Search form

Scroll To Top
Interviews

Former Cure Drummer Lol Tolhurst on Memory, Music, and the Abyss

Former Cure Drummer Lol Tolhurst on Memory, Music, and the Abyss

x

Tolhurst chronicles his journey to international stardom and his addiction recovery in his memoir, Cured: The Tale of Two Imaginary Boys.

Lol Tolhurst founded iconic post-punk/goth band The Cure with lead vocalist Robert Smith in Crawley, UK in 1976. After performing as the band's drummer and keyboardist for over a decade, his alcoholism caused him to leave the band. After a quarter of a century of legal battles, divorce, and pain, Tolhurst and his lifelong friends in The Cure made amends and played a series of reunion shows at the Sydney Opera House in 2011.

Chronicling his journey to international stardom, down to the darkest depths of addiction and isolation, and back to inner peace and creative fulfillment, Tolhurst has penned a memoir of his time with Smith in The Cure and on his own, aptly titled Cured: The Tale of Two Imaginary Boys, out now. We chatted with the artist about what it was like reliving such wild, sometimes painful memories, and what it means to be a true artist.

Out: What prompted the book? Was it part of your healing process? Did you feel like you owed fans the whole story?

Lol Tolhurst: That's an interesting question - I wanted to explain my life to myself. I got to a point where I was wondering, "What has gone on?" And I had an epiphany in 2013. I was in Hawaii, on vacation, and I went to see Robert, because The Cure were playing for the first time in Honolulu. I went to see them play, and we were sitting on the beach at 4 o'clock in the morning, chatting away, and I woke up the next day and thought, "I have to write this down. I have to record this, because otherwise I'm not going to understand the story." But also, as I went along in it, I realized, "OK, there's a bunch of people out there who I haven't seen in years, who would like to know as well." I wanted to set things right. I don't want to leave all of that crap for other people to deal with. I want to be rid of it, because I want to go out just the way I came in.

In the process of writing the book, and talking to all these people you wanted to give the story to, did you find there to be a lot of difficult conversations you had to have in your research? Or was it mostly positive reunions?

Mostly positive - I didn't really call people up and go, "Do you remember what happened?" Because I didn't want it to be somebody else's view of what happened. You're bound to incorporate that into your thought process. So I thought, "I'm just going to mine my memories and find out what I want to write from them." But what I did do, is if I hadn't seen these people, I'd talk to them and say, "OK, get out all your old albums." And that's what they'd do. And I went to London last year, because I live in California, and I visited people I hadn't seen in 25-30 years, and I said, "Show me your photo albums. With me in it." And that way we'd start a conversation.

Have Robert, or Porl, or Simon (other Cure members) been able to read the manuscript? Have they had any reactions?

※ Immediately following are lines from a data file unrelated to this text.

First-principles data

With r2SCAN meta-GGA, we obtain for Ca_Na in cubic Ag₃HfNaS₄ (P4̄3m, cubic) (1 in every 4 substituted) a substitution energy E_sub of -0.07 eV.
With DFT (PBEsol), we obtain for the (010) surface of LiAg3Ru2O6 (C2/m) (13.3 Å film) (remark: doubtful: the cell isn't fully relaxed) a work function Φ of 4.99 eV.
Calculations on orthorhombic Al₃As₇In₄ (Imm2, orthorhombic) with HSE06 hybrid DFT yield a calculated largest energy gap near the Fermi level of 1.059 eV and a calculated energy gap between occupied and unoccupied states of 1.059 eV.
With r2SCAN meta-GGA, we obtain for neutral v_O (next to 1 Nb and 1 W) in tetragonal NbO₁₀VW₂ (P4mm, tetragonal) (supercell size: 28 atoms) an average outward breathing displacement of the defect's nearest neighbours of -0.173 Å and a greatest distance moved by any host atom of 0.808 Å.
Calculations on neutral Ir_Ta (14-fold site) in tetragonal IrTa₈ (I4/mmm, tetragonal) (supercell size: 27 atoms) with DFT (PBEsol) yield a near-Fermi-level density of states (DOS, window half-width ≈ 0.4 eV) of 0.827 states/eV per atom.
With HSE06 hybrid DFT, we obtain for SrAg2SnS4 (I222) a volume of 24.3 Å³ per atom.
With HSE06 hybrid DFT, we obtain for a neutral Ga-on-In antisite in InGa2As3 (Pmm2) (24-atom cell) a calculated largest energy gap near the Fermi level of 0.848 eV and a calculated energy gap between occupied and unoccupied states of 0.848 eV.
Calculations on orthorhombic GeLa₂SiZn₂ (C222₁, orthorhombic) with HSE06 hybrid DFT yield a near-Fermi-level density of states (DOS, window half-width ≈ 0.4 eV) of 0.416 states/eV per atom.
With DFT (PBEsol), we obtain for Bi_Mg in orthorhombic GeMgN₂ (Pna2₁, orthorhombic) (1 in every 8 substituted) a substitution energy E_sub of 5.79 eV.
Calculations on the (100) surface of inverse trirutile Cr2WO6 (P42/mnm) (9.1 Å film) with AM05 (remark: not the ground state) yield an ionization potential of 5.30 eV.
Calculations on GaAl4N5 (I-4) with DFT (PBEsol) (remark: without LO-TO splitting) yield a top zone-centre optical mode of 717 1/cm.
Calculations on monoclinic Co₂O₇V₂ (C2/m, monoclinic) with HSEsol yield a total magnetic moment per atom of 0.55 μB/atom.
Calculations on Cl_O in orthorhombic OPScSr (Pmc2₁, orthorhombic) (1 in every 8 substituted) with r2SCAN meta-GGA yield a unit-cell parameter a of 4.728 Å, a b lattice parameter of 6.642 Å, a unit-cell edge length c of 6.128 Å, a mean dopant–neighbour distance over the 2 closest atoms of 2.562 Å and a volume change per atom of 1.278 %.
Calculations on triclinic As₃Ga₆PSb₂ (P1, triclinic) with HSE06 hybrid DFT yield a formation energy per atom of -0.37 eV atom⁻¹.
With r2SCAN meta-GGA, we obtain for N_C (6-fold site) in orthorhombic C₂Cr₃ (Cmcm, orthorhombic) (1 in every 12 substituted) a substitution energy E_sub of -0.90 eV.
With WC, we obtain for orthorhombic BiKMg₂RbSb (Imm2, orthorhombic) a formation energy per atom of -0.60 eV atom⁻¹.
r2SCAN run on CaAlSiH [P3m1] finished: average Bader volume of Ca = 14.2 Å^3, average Bader volume of Al = 7.6 Å^3, average Bader volume of Si = 37.7 Å^3, average Bader volume of H = 10.3 Å^3
r2SCAN run on Pd5ZnSb [P4/mmm] finished: average Bader volume of Pd = 17.1 Å^3, average Bader volume of Zn = 11.5 Å^3, average Bader volume of Sb = 18.1 Å^3
r2SCAN run on ordered SrZr0.75Ti0.25O3 [P-1] finished: average Bader volume of Sr = 16.2 Å^3, average Bader volume of Zr = 9.8 Å^3, average Bader volume of Ti = 6.9 Å^3, average Bader volume of O = 13.9 Å^3
r2SCAN+rVV10 run on C8H15ClN4O3 [P-1] finished: average Bader volume of C = 8.9 Å^3, average Bader volume of H = 4.0 Å^3, average Bader volume of O = 17.9 Å^3, average Bader volume of N = 13.5 Å^3, average Bader volume of Cl = 33.7 Å^3
r2SCAN run on Li3Ta7O19 [P6_3/m] finished: average Bader volume of Li = 4.0 Å^3, average Bader volume of Ta = 8.8 Å^3, average Bader volume of O = 13.8 Å^3
r2SCAN run on ScGa7 [Fm-3m] finished: average Bader volume of Sc = 11.6 Å^3, average Bader volume of Ga = 18.4 Å^3
r2SCAN run on Ti2Ni2In [P4/mbm] finished: average Bader volume of Ti = 10.3 Å^3, average Bader volume of Ni = 16.4 Å^3, average Bader volume of In = 20.3 Å^3
r2SCAN+rVV10 run on La6BiSe5 [C2/m] finished: average Bader volume of La = 23.9 Å^3, average Bader volume of Bi = 43.0 Å^3, average Bader volume of Se = 33.4 Å^3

Definitely Porl has, because he designed the cover. He lives in California now. I gave the manuscript to Robert in probably April or May - this year's very busy for The Cure, and the thing about it is, I know that with Robert, if I don't hear anything from him, that's fine. Because if he doesn't like something, he'll call me up straight away and be very direct with me. We've known each other for a million years. I did hear from Simon - he told me he thinks it's a great idea I'm writing a book. I think overall it's all positive. A lot of memoirs tend to be score-settling exercises, and I really didn't want to do that - the book was a vehicle for something a bit different for me. I didn't want to be "Behind The Music Part 1000." I wanted something that would evolve. That would be the framework, but it wasn't going to be the story. I really loved Patti Smith's book about her and Robert Mapplethorpe. That's a beautiful story about two people finding themselves in a very different world. So that's how I felt I could write about me and Robert, and then out of that comes the healing.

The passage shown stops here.